0
votes

I have a CSV file containing data as follows-

date, group, integer_value

The date starts from 01-January-2013 to 31-October-2015 for the 20 groups contained in the data.

I want to create a time series for the 20 different groups. But the dates are not continuous and have sporadic gaps in it, hence-

group4series <- ts(group4, frequency = 365.25, start = c(2013,1,1))

works from programming point of view but is not correct due to gaps in data.

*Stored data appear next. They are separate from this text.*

Relaxed structures from a DFT study of the aqueous equilibrium [Zn(C4H4O6)(H2O)5] ⇌ [Zn(C4H4O6)(OH)(H2O)4]⁻ + H⁺; ligand, in any protonation state: L-tartrate

They can include metastable forms and fragments. Learned potentials proposed many of the starting structures.

A dissolved species (4 C, 12 H, 10 O and 1 Zn atoms, singlet), relaxed in B3LYP-D4 in a continuum of water:
27
pbc="F F F"
Zn -0.725 -0.434 1.166
O -1.122 0.256 -0.794
C -0.43 -0.241 -1.741
O -0.468 -1.435 -2.115
C 0.583 0.694 -2.408
O 0.896 0.28 -3.722
C 1.893 0.803 -1.552
O 2.678 1.885 -2.006
C 1.563 0.923 -0.062
O 1.281 -0.16 0.546
O 1.523 2.067 0.444
H 0.148 1.703 -2.465
H 2.465 -0.123 -1.714
O -0.124 -1.314 3.012
O -2.801 -0.426 1.655
O -0.879 -2.419 0.389
O -0.61 1.511 2.04
H 0.87 -0.693 -3.729
H 2.391 2.673 -1.512
H -0.048 -0.677 3.742
H -0.716 -2.011 3.34
H -2.99 -0.325 2.602
H -3.256 -1.243 1.39
H -0.151 -3.004 0.653
H -0.787 -2.297 -0.59
H -1.363 2.085 1.826
H 0.178 1.923 1.603

A dissolved species (4 C, 10 H, 9 O and 1 Zn atoms, singlet), relaxed in B3LYP-D4 in a continuum of water:
24
pbc="F F F"
Zn -0.513 -0.376 -0.981
O 1.023 1.891 3.145
C 0.999 1.644 1.921
O 0.821 2.478 0.986
C 1.183 0.16 1.512
O 1.451 0.023 0.113
C -0.098 -0.651 1.792
O -1.208 -0.075 1.093
C 0.062 -2.07 1.204
O -0.264 -2.187 -0.029
O 0.517 -2.973 1.919
H 2.009 -0.268 2.1
H -0.29 -0.699 2.871
O -0.616 1.703 -1.171
O -2.408 -0.682 -1.803
O 0.538 -0.848 -2.725
H 1.88 0.834 -0.207
H -1.426 0.808 1.434
H -0.227 2.055 -1.987
H -0.074 2.08 -0.42
H -2.629 -0.126 -2.568
H -2.592 -1.594 -2.082
H 1.505 -0.849 -2.625
H 0.358 -0.279 -3.492

A dissolved species (4 C, 8 H, 8 O and 1 Zn atoms, singlet), relaxed in B3LYP-D4 in a continuum of water:
21
pbc="F F F"
Zn 0.246 0.17 -1.291
O 1.768 0.008 0.019
C 1.426 -0.446 1.172
O 2.138 -0.414 2.184
C 0.006 -1.045 1.272
O -0.437 -1.495 -0.013
C -1.05 -0.037 1.776
O -0.881 0.166 3.159
C -1.106 1.32 1.036
O -0.989 1.333 -0.24
O -1.323 2.324 1.73
H 0.025 -1.885 1.979
H -2.028 -0.515 1.57
O -0.396 -0.881 -2.912
O 1.007 1.63 -2.559
H -0.003 -2.336 -0.232
H -1.07 1.112 3.312
H 0.111 -0.783 -3.736
H -0.531 -1.835 -2.786
H 1.527 1.31 -3.316
H 1.562 2.299 -2.124

A dissolved species (4 C, 12 H, 10 O and 1 Zn atoms, singlet), relaxed in B3LYP-D4 in a continuum of water:
27
pbc="F F F"
Zn -0.866 -0.488 -0.585
O 1.991 3.403 0.445
C 1.39 2.558 -0.252
O 0.575 2.816 -1.185
C 1.709 1.08 0.084
O 1.182 0.195 -0.914
C 1.154 0.683 1.464
O -0.251 0.48 1.287
C 1.893 -0.544 2.055
O 1.255 -1.63 2.184
O 3.083 -0.349 2.381
H 2.803 0.992 0.108
H 1.322 1.517 2.162
O -1.489 1.284 -1.463
O -0.233 -2.321 0.167
O -0.959 -1.402 -2.498
O -2.833 -0.79 0.144
H 1.798 -0.541 -1.06
H -0.632 0.078 2.084
H -0.7 1.916 -1.405
H -2.216 1.721 -0.992
H -0.954 -2.91 0.436
H 0.299 -2.118 1
H -1.637 -1.041 -3.093
H -1.099 -2.362 -2.491
H -3.043 -1.703 0.401
H -3.542 -0.523 -0.465

A dissolved species (4 C, 12 H, 10 O and 1 Zn atoms, singlet), relaxed in B3LYP-D4 in a continuum of water:
27
pbc="F F F"
Zn 0.976 -0.008 -1.493
O -0.126 0.989 -0.084
C 0.143 1.097 1.165
O 1.291 1.122 1.648
C -1.1 1.129 2.07
O -0.791 1.263 3.436
C -1.955 -0.151 1.805
O -2.517 -0.154 0.513
C -1.106 -1.402 2.131
O -0.843 -2.234 1.22
O -0.703 -1.482 3.323
H -1.708 1.996 1.766
H -2.786 -0.127 2.526
O 2.693 0.195 -0.38
O 0.158 1.259 -2.912
O 2.158 -0.855 -3.043
O 0.02 -1.782 -1.203
H -0.396 -1.901 -0.291
H -0.71 1.632 -2.685
H 3.383 0.762 -0.76
H 1.661 -1.118 -3.835
H -1.808 0.119 -0.104
H -0.575 0.362 3.761
H 2.874 -0.284 -3.369
H 0.076 0.911 -3.815
H -0.675 -1.978 -1.851
H 2.37 0.639 0.458

A dissolved species (4 C, 14 H, 11 O and 1 Zn atoms, singlet), relaxed in B3LYP-D4 in a continuum of water:
30
pbc="F F F"
Zn 0.463 -1.507 0.072
O -1.031 -0.064 0.093
C -1.322 0.67 -0.901
O -1.243 0.333 -2.106
C -1.818 2.088 -0.586
O -1.801 2.885 -1.754
C -1.033 2.779 0.56
O -1.705 2.615 1.795
C 0.417 2.275 0.678
O 0.793 1.893 1.821
O 1.112 2.258 -0.371
H -2.855 1.978 -0.218
H -0.991 3.851 0.298
O -0.242 -2.131 -1.849
O -0.838 -2.94 1.009
O 1.941 -0.248 -0.837
O 1.056 -0.793 1.977
O 1.972 -3.039 0.047
H -1.677 2.268 -2.5
H -1.027 2.258 2.405
H 0.46 -2.351 -2.481
H -0.645 -1.275 -2.164
H -0.892 -3.79 0.543
H -0.592 -3.164 1.922
H 1.978 -0.361 -1.8
H 1.725 0.713 -0.69
H 1.967 -1.035 2.205
H 1.032 0.2 1.98
H 1.918 -3.676 0.778
H 2.878 -2.692 0.073

A dissolved species (4 C, 12 H, 10 O and 1 Zn atoms, singlet), relaxed in B3LYP-D4 in a continuum of water:
27
pbc="F F F"
Zn 1.434 0.174 -0.096
O 0.397 1.752 0.685
C -0.815 1.583 1.047
O -1.567 2.485 1.455
C -1.393 0.153 0.979
O -0.379 -0.793 0.615
C -2.56 0.065 -0.007
O -2.145 0.392 -1.33
C -3.209 -1.343 -0.01
O -3.585 -1.814 1.088
O -3.316 -1.882 -1.145
H -1.777 -0.086 1.98
H -3.331 0.78 0.328
O 2.216 -1.72 -0.643
O 0.483 0.287 -1.993
O 2.497 -0.126 1.751
O 3.096 1.27 -0.826
H -0.229 -1.416 1.342
H -2.503 -0.352 -1.866
H 3.168 -1.831 -0.483
H 2.089 -1.925 -1.584
Relaxed point defects in Mg2C3 (C2/m)

Each is one defect in a periodic cell, named by the atoms that it adds and removes. Nearby atoms may have rearranged, and its site needn't be the most stable one. Unless it was free, the lattice is the bulk crystal's, which may come from another functional.

One Mg vacancy (C54Mg35, net moment 1.7 μB), relaxed in r2SCAN:
89
Lattice="-7.1601 7.0172 0.0336 -7.1601 -7.0172 0.0336 -0.0449 -21.0516 9.7127" pbc="T T T"
C -7.164 -2.356 0.036
C -2.382 -2.329 0.028
C -4.779 0 0.025
C -7.164 2.356 0.036
C -9.542 -4.688 0.062
C -6.471 -7.017 1.038
C -8.889 -4.699 1.212
C -4.136 -4.676 1.173
C -6.506 -2.352 1.18
C -11.296 -2.341 1.206
C -1.729 -2.318 1.178
C -8.872 0 1.162
C -4.117 0 1.172
C -6.506 2.352 1.18
Mg -4.322 -7.017 1.524
Mg -11.379 -4.672 1.507
Mg -1.835 -4.667 1.454
Mg -8.996 -2.35 1.488
Mg -4.218 -2.345 1.473
Mg -6.595 0 1.454
Mg -6.593 -9.241 1.556
Mg -8.892 -7.017 1.557
Mg -6.593 -4.794 1.556
Mg -1.725 -7.017 3.329
Mg -6.529 -11.733 3.39
Mg -8.888 -9.334 3.441
Mg -4.149 -9.333 3.4
Mg -11.297 -7.017 3.428
Mg -8.888 -4.7 3.441
Mg -4.149 -4.702 3.4
Mg -6.529 -2.302 3.39
C -6.622 -14.034 3.711
C -8.984 -11.677 3.718
C -4.226 -11.696 3.702
C -6.609 -9.457 3.742
C -11.387 -9.356 3.736
C -1.824 -9.375 3.684
C -4.025 -7.017 3.658
C -6.609 -4.577 3.742
C -9.056 -7.017 3.784
C -10.696 -14.034 4.901
C -5.986 -14.034 4.875
C -13.147 -11.664 4.922
C -8.378 -11.695 4.891
C -3.607 -11.677 4.869
C -10.768 -9.374 4.903
C -5.987 -9.388 4.888
C -1.218 -9.356 4.858
C -8.358 -7.017 4.897
C -5.346 -14.034 6.031
C -2.986 -11.665 6.038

How can I use the 'date' column of the data to create the time series instead of the usual 'frequency' parameter of 'ts()' function?

Thanks!

1
Please post a representative sample of your data with dput. - Maurits Evers

1 Answers

2
votes

You could use zoo::zoo instead of ts.

Since you don't provide sample data, let's generate daily data, and remove some days to introduce "gaps".

set.seed(2018)
dates <- seq(as.Date("2015/12/01"), as.Date("2016/07/01"), by = "1 day")
dates <- dates[sample(length(dates), 100)]

We construct a sample data.frame

df <- data.frame(
    dates = dates,
    val = cumsum(runif(length(dates))))

To turn df into a zoo timeseries, you can do the following

library(zoo)
ts <- with(df, zoo(val, dates))

Let's plot the timeseries

plot.zoo(ts)

enter image description here